Dyson provides example of how to enact change
One of this country’s leading agents of change has been Sir James Dyson. Having built his success on innovative thinking and questioning established theories in manufacturing, he has recently turned his attention to reforming education.
Sir James’ donation of £6 million to Malmesbury Primary School to allow it to build new facilities including a science, technology, engineering, arts, and maths centre will be a boon for students and local employers.
I would like to think that Sir James’ donation follows in the same tradition as mine and Lord Dearing’s work in establishing the University Technical College programme. He recognises, as we did, how important it is that young people experience technical education at a young age, so they develop a mature understanding of their life options.

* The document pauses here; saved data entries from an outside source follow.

Computed values

Task: estimate the r²SCAN result for an O atom (bonded to 1 In and 2 Ga; 3.09 Å from the defect) at interstitial H (charge -1; as a hydroxyl; nearest metals Ga at 2.4 Å, Ga at 2.5 Å, Zn at 2.5 Å, Ga at 2.6 Å and In at 2.7 Å) in amorphous InGaZnO4 (cooled at 3 K/ps) (remark: such values missed their lab check; a learned potential made the glass; metals trap two of the electrons, and in HSE06 such forms are almost never as stable as charge +1; includes a lasting rearrangement of the glass).
Answer: quadrupole coupling C_Q of ¹⁷O 5.04 MHz and field-gradient asymmetry η 0.39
Calculated properties

LAK on r2SCAN geometries gives an In atom (neighbours O at 2.04, 2.06, 2.08 and 2.14 Å; nearest metal Ga at 2.87 Å; 2.43 Å from the defect) at an O vacancy (charge +2; the missing O was bonded to 2 In and 1 Ga; nearest metals Ga at 1.9 Å, In at 2.4 Å, In at 2.6 Å, Ga at 3.5 Å and Ga at 3.5 Å) in amorphous InGaZnO4 (cooled at 270 K/ps) (remark: such values missed their lab check, which had only other elements; a learned potential made the glass) a quadrupole coupling C_Q of ¹¹⁵In of 276 MHz and a field-gradient asymmetry η of 0.63.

DFT results

YAuCuIn, (110) film, about 10 Å thick by PBEsol (remark: doubtful) → density of states N(E) averaged over approximately E_F ± 0.2 eV 0.533 states/eV per atom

Q: What does DFT (LDA) give for O1 Y4 (Pm-3m)?
A: The bulk modulus B is 72 GPa.

Task: estimate the optB88-vdW result for Al1 In1 S2 (R-3m).
Answer: C33 113.2 GPa, C44 15.65 GPa, Poisson's ratio (Voigt–Reuss–Hill average) 0.309, polycrystalline longitudinal sound velocity 4.763 km/s, v_t (polycrystal) 2.503 km/s and Debye temperature from elastic wave velocities 302.9 K

Q: What does DFT-HSE06 give for KRhF6 (R-3) (at 15 GPa) (remark: without LO-TO splitting)?
A: The highest-frequency Γ mode without LO–TO splitting is 703 1/cm.

Task: estimate the DFT-PBEsol result for In2 Lu1 N4 Sc1 (R-3m).
Answer: directionally averaged long-wavelength refractive index 3.011

Q: What does PET-OMat-S (machine-learned potential) give for Ge2 Ni1 Y1 (Amm2)?
A: The atomic volume is 20.4 Å3/atom.

Task: estimate the DFT-r2SCAN result for N1 O1 Y2 (R-3m).
Answer: atomic volume 14.2 Å3/atom

Q: What does DFT-r2SCAN give for Ag1 B1 O4 Sn1 (I-4)?
A: The density is 5.356 g/cm3, the ⟨d_NN⟩ is 1.668 Å, the cell parameter a is 5.103 Å, the c lattice constant is 7.177 Å and the avg. NN distance at the Sn site (4 neighbors) is 1.958 Å.

Task: estimate the DFT-r2SCAN result for Mg1 N1 O1 Sc1 (P4/mmm).
Answer: atomic volume 10.6 Å3/atom

Q: What does DFT (LDA) give for Ta3NbV2C6 (P3m1)?
A: The atomic volume is 10.2 Å3/atom.

Q: What does PET-OMAD-S (machine-learned potential) give for Au1 C2 Ge1 Hf4 (P-6m2) (remark: without LO-TO splitting)?
A: The highest-frequency Γ mode without LO–TO splitting is 584 1/cm.

Task: estimate the DFT-HSE06 result for N1 Pd1 Zr2 (P63/mmc).
Answer: calculated band-gap energy 0.00 eV

Task: estimate the r²SCAN+rVV10 result for H1 I1 O1 Pb1 (C2/m).
Answer: formation energy from the elements -1.17 eV/atom

Q: What does DFT-r2SCAN give for F6 Y1 Zr1 (Fm-3m)?
A: The atomic volume is 19.7 Å3/atom.

Task: estimate the MACE-MPA-0 (machine-learned potential) result for RbCrF6 (R-3) (-3.6% biaxial strain in the (0001) plane).
Answer: atomic volume 18.2 Å3/atom

Q: What does DFT (LDA) give for Cd2Mg3S3Se2 (R3m)?
A: The C13 is 43.66 GPa, the C33 is 88.27 GPa, the C44 is 12.73 GPa, the Poisson's ratio (Voigt–Reuss–Hill average) is 0.380, the polycrystalline longitudinal sound velocity is 4.600 km/s and the v_t (polycrystal) is 2.023 km/s.

Q: What does DFT-HSE06 give for Al1 F6 Sb1 (R-3)?
A: The formation energy from the elements is -2.96 eV/atom.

- Li4TeO5 (P-1): DFT-r2SCAN self-trapped hole (STH) level above E_v 2.69 eV, E_ST (hole) 1.03 eV
- Be2SnSiP4 (I-4): DFT-r2SCAN atomic volume 18.2 A^3/atom
- Ga2SiS (I-42d): G₀W₀@r2SCAN (with r2SCAN's spin-orbit coupling added) computed direct QP gap (G₀W₀+SOC) 2.32 eV, computed energy of the minimum direct gap above E_g in G₀W₀ with SO coupling 0.08 eV
- MgSnBi2 (I-42d): r2SCAN+rVV10 computed energy band gap 0.00 eV
- YZrGe (P4/nmm): r2SCAN+rVV10 bulk modulus B_0 89 GPa
- monoclinic Gd2O3 (C2/m): DFT-HSE06 computed min. direct gap 5.29 eV [experimental value: optical gap = 5.1 eV (roughly, at an unstated temperature, by electron energy-loss spectroscopy, on a thinned polycrystal)]
- low-temperature orthorhombic La2NiO4: DFT-r2SCAN density 7.02 g/cm^3, energy relative to the most stable decomposition products -5 meV per atom, cohesion energy 6.38 eV atom⁻¹ [experimental value: La2NiO4 (Fmmm): density = 7.02 g/cm³ (powder, 298 K, from literature cell parameters, X-ray density)]
- BaLaAlO4 (P212121): PBEsol, at the ground state's structure estimated E_C − E_5d(Ce³⁺) 0.65 eV
- PdN6O14 (P21/c): r2SCAN+rVV10 net spin moment 0.00 Bohr magnetons per atom
- Fe2Zn (Fmmm): DFT-r2SCAN largest atomic magnetic moment 2.84 μB, magnetization 1.69 T, magnitude of the spin polarisation P at the Fermi energy 49 %, energy of the lowest non-ferromagnetic order relative to the ferromagnetic state 9 meV per magnetic atom
- Si2Se (Cmcm): the study of doping limits (r2SCAN+rVV10, against HSE06's band edges) p-type Fermi-level pinning energy above the valence-band maximum -0.97 eV
- MgNi2Pt9(1 1 3) surface (P4/mmm): RPBE RPBE ΔE_ads(*O) 0.90 eV, RPBE E_ad(OH) 0.20 eV, energy of adsorption of O minus that of OH using the Hammer–Hansen–Nørskov revised PBE (RPBE) functional 0.70 eV
- GaAl2P3 (Cc), substitutional Co impurity at the Ga site (Co_Ga): r2SCAN, against HSE06's band edges donor CTL below the CB minimum 1.73 eV, defect acceptor level above the valence band edge 0.56 eV, depth of the defect's deepest level from the nearer band edge 0.56 eV
- copper aluminate (CuAl2O4) (I41/amd): a search for hops corrected in HSE06 (with a learned potential, which alone relaxed some or all structures) V_O diffusion barrier E_mig for transport in all three directions at the HSE06 level 1.02 eV
- DyRhCu (Imma): DFT-r2SCAN (remark: 4f moments left out) net spin moment 0.00 Bohr magnetons per atom
- Cs2Co3S4 (Ibam): DFT-r2SCAN ΔE_f -0.85 eV atom⁻¹
- MgRuO4 (P2/c), interstitial N: DFT-r2SCAN (remark: may include the filling of a band) binding energy for single-N insertion -2.10 eV
- SrAuCd (Pnma): DFT-r2SCAN density 8.43 g/cm^3, energy relative to the most stable decomposition products -29 meV per atom, cohesion energy 2.75 eV atom⁻¹, electronic density of states at the Fermi level N(E_F) 0.51 per eV per atom
- Sr2CdSbP (Cmc21): DFT-HSE06 computed energy band gap 0.99 eV
- Pd4Cu3(0 1 0) surface (C2/m): DFT-r2SCAN electron work function 4.67 eV
- Ag8Ga8Te7SeS8 (P1): HSEsol ΔE_f -0.49 eV atom⁻¹
- hexagonal lanthanum oxide: DFT-HSE06 ΔE_f -3.51 eV atom⁻¹ [experimental value: formation enthalpy = -1793 kJ/mol (A-type (hexagonal), 298.15 K, combustion calorimetry)]
- Fe2Pt (I41/amd), interstitial H: DFT-r2SCAN binding energy for single-H insertion -0.07 eV, lattice volume expansion due to a single hydrogen interstitial 0.8 Å^3, net spin moment change of the simulation cell after inserting one hydrogen atom -0.60 μB, total moment difference M_tot(host) − M_tot(host + one H atom) 0.60 μB
- copper germanium sulfide (Cu2GeS3) (Imm2), (0 1 0) facet: DFT-r2SCAN electron work function 4.77 eV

Much like us, however, Sir James is having to fight outdated thinking and entrenched bureaucracy to establish new STEM provision.
His donation depended on the school receiving permission from the Department for Education to expand its pupil numbers from 420 to 630. Wiltshire Council has opposed this because it may mean inferior primary schools in the area will close.
Thankfully, common sense has won through and Education Secretary Gillian Keegan has greenlit Malmesbury’s expansion.
Yet this episode highlights that the best changes and the most vociferous agents of those changes will always come into conflict with received wisdom.
The next government must be an agent of change
The next government will have to make a great many changes to our education system. In early years, in schools, and in further and higher education, infrastructure and personnel are at the very end of their tolerances and the sector is in dire need of not just investment, but reform.
The Education Secretary in this new government, whether they be Labour or Conservative, will have to overcome opposition to reform the curriculum and improve both school behaviour and attendance. The urgent need is to provide employability skills for every student. I believe this means EBacc and Progress 8 should be abandoned to allow all schools greater flexibility to introduce technical, practical and cultural subjects – all of which have been in decline since 2010. Our schools and students deserve a 21st century curriculum suited to our digital and green age.
So, I would press them to be bold, not just in their spending commitments but in the scope of their ambition and in how vociferously they push change. We do not need tinkering around the edges, but changes on the scale of Rab Butler’s 1944 Education Act, to ensure students are enthusiastic and prepared for their future.